Vive la poésie françaises lesbiennes!
James Dyson, the vacuum cleaner magnate, has recently apparently argued that we need less study of "French Lesbian Poetry" and more study of engineering. It may well be that he has been traduced and that this was not exactly what he said, it sounds a bit too journalistically juicy, nevertheless it has lodged in the public consciousness. Now, I never realised that this is where the competition might come from. I want to make it clear however, that lesbians and poets, even the French, are all very welcome to apply to study engineering. I know superb engineers from each of these groups. Frankly also, any opportunity to redress the gender balance in engineering is more than welcome. I suspect however this is not quite what James Dyson meant.
The whole controversy has unfortunately a serious side, it perpetuates the corrosive myth that engineers are soulless automatons. That our concerns and preoccupations are entirely instrumental. I angrily reject this unjust slur and I take strong exception to even the faint suggestion. I have not knowingly read any 'French Lesbian Poetry' (capitals intended) but this is purely an accident and if anybody wishes to recommend some to me, I will take it up with alacrity.
The point I wish to make is however, not that engineers can be cultured and well read, but that engineering is a fundamentally 'humanistic' pursuit. We build roads and houses, communication networks and computers, energy supplies and transportation systems, why? Because, essentially, we want to enable people to sit on their sofa and read 'French Lesbian Poetry' (capitals again) on their kindle. Engineering has human ends.
Furthermore, no engineering can be done, not bridges, not chemical plant, not complex software, certainly not vacuum cleaners, without a fundamental understanding of the people these engineering systems are designed to serve. This understanding is about more than their immediate interactions with that system but must necessarily address their values, motivations and desires. The very stuff that, I would guess, 'French Lesbian Poetry' speaks to, even if vacuum cleaners themselves do not make much of an appearance.
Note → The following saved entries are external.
Within r2SCAN, cubic CaY2O4 (Fd-3m) is found to have an average volume per atom of 15.8 Å3/atom.

monoclinic Mo3O4(OH)2 (P21/c) was studied in r2SCAN+U, where its average volume per atom equals 10.1 Å3/atom.

monoclinic CrZn3P4 (P21/c) was studied in r2SCAN+rVV10, where its average volume per atom equals 17.4 Å3/atom.

Within r2SCAN+rVV10, Rb2HfTeO6 (Fm-3m) is found to have an average volume per atom of 13.2 Å3/atom.

zinc-blende CdTe (F-43m) was studied in HSE06+D3, where its average volume per atom equals 33.4 Å3/atom. Experiment gives it a volume of 34.01 Å³/atom (diffraction).

Within r2SCAN+rVV10, V2O5 (P21/m) is found to have an average volume per atom of 12.6 Å3/atom. When V2O5 (Pmmn) is measured, the volume is 12.65 Å³/atom (diffraction).

monoclinic FeAlO3 (C2/m) was studied in r2SCAN+U, where its average volume per atom equals 10.1 Å3/atom. Experimentally, FeAlO3 (Pna21) has a volume of 9.82 Å³/atom (30 K, diffraction).

orthorhombic LiAlH4 (Pbcn) was studied in r2SCAN, where its average volume per atom equals 8.0 Å3/atom. In experiments on LiAlH4 (P21/c), the volume is 11.47 Å³/atom (diffraction).

trigonal AgHfVO5 (P-3) (no spin) was studied in r2SCAN+U, where its average volume per atom equals 16.4 Å3/atom.

Sr2LaGaS5 (Pnma) was studied in r2SCAN, where its average volume per atom equals 28.1 Å3/atom.

Within r2SCAN+rVV10, monoclinic Cu2MgSiTe3S (Cm) is found to have an average volume per atom of 24.9 Å3/atom.

Within r2SCAN+rVV10, triclinic IrMo5Te8 (P1) (no spin) is found to have an average volume per atom of 25.4 Å3/atom.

Compound & System & Theory & Remark & Segregation energy relative to a substitutional site in bulk Ru (negative = favorable segregation) [eV] \\
\hline
Si at the (10-11)[1-210] symmetric tilt grain boundary in hcp Ru & substituting on the most open Ru site, one solute atom per 0.66 nm² & r²SCAN & this method missed its lab check & 0.21 \\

DFT results

PBEsol at r²SCAN's lattice predicts that an interstitial H atom in CuAu-I ordered As₂GaIn (ordered model with (001) planes alternately In and Ga (mostly random in practice), defect charge +1, symmetry Cs) has a bond length H-As (at the defect, 64-site cell, one k-point) of 1.562 Å.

HfMgSc2 (No. 25); r2SCAN+rVV10; bulk modulus B_0 63 GPa
TlBiTe2 (R-3m); HSE06+D3; calculated VBM–CBM gap 0.52 eV
RbCN3H4 (Pnma); HSE06; calculated VBM–CBM gap 5.41 eV
L21 AlTiCo2; r2SCAN; maximum local moment m_max 1.11 μB; saturation magnetisation μ_0M_s 0.00 T; unsigned degree of spin polarisation at E_F 0.00 %; lowest energy among non-FM spin configurations, referenced to FM -23 meV per magnetic atom [measured: ordered moment 0.35 μB (for Co), saturation moment per atom 0.177 μB (L2_1)]
HgAg2GeTe2Se2 (No. 5), (100) surface plane; r2SCAN (remark: on (100), next to Ag and Se); energy barrier for dissociating gaseous H2 on the surface (r²SCAN) 1.567 eV; r2SCAN dissociative adsorption energy of H2 (adjacent fragments) 1.45 eV; r²SCAN transition state energy for dissociative chemisorption of H2 1.57 eV
Mg2Li3SbO6 (No. 12); r2SCAN+rVV10; mean atomic volume 9.4 Å3/atom
CdHgMg2Se4 (No. 121); HSE06; calculated minimum direct band gap 1.98 eV; calculated band gap in the presence of spin-orbit coupling 1.85 eV
AlFe5Mn2 (No. 166), (10-14) surface plane; r2SCAN; surface energy σ 1.91 J/m²
RbCdN3O6 (No. 146); r2SCAN+rVV10; D_calc 3.72 g/cm³; energy relative to competing phases 100 meV/atom; energy of cohesion 3.80 eV/atom
Ir2La4Cl (No. 166); r2SCAN; D_calc 7.33 g/cm³; energy relative to competing phases 14 meV/atom; energy of cohesion 5.62 eV/atom; density of states at the Fermi level 0.60 per eV per atom
InAsTe3 (R3m); r2SCAN+rVV10; mean atomic volume 32.7 Å3/atom
ZnSrAsF (No. 129); r2SCAN; calculated minimum direct band gap 1.07 eV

It is for this reason that engineering and the humanities and 'letters' are bound to each other. That civilisation, in its material and cultural manifestations, are inseparable. It is for this reason too, that engineering and the humanities are essential parts of a university. I want more engineering and more engineers but not at the cost of the arts. I would go further. It is no coincidence that London's East End innovation cluster coexists with art galleries, craft shops, dodgy night-clubs and hokey experimental theatre. I dare say that if you wanted to find a French Lesbian Poet and could not afford the Eurostar, St Pancras International to Paris, there would be few better places to look than Shoreditch.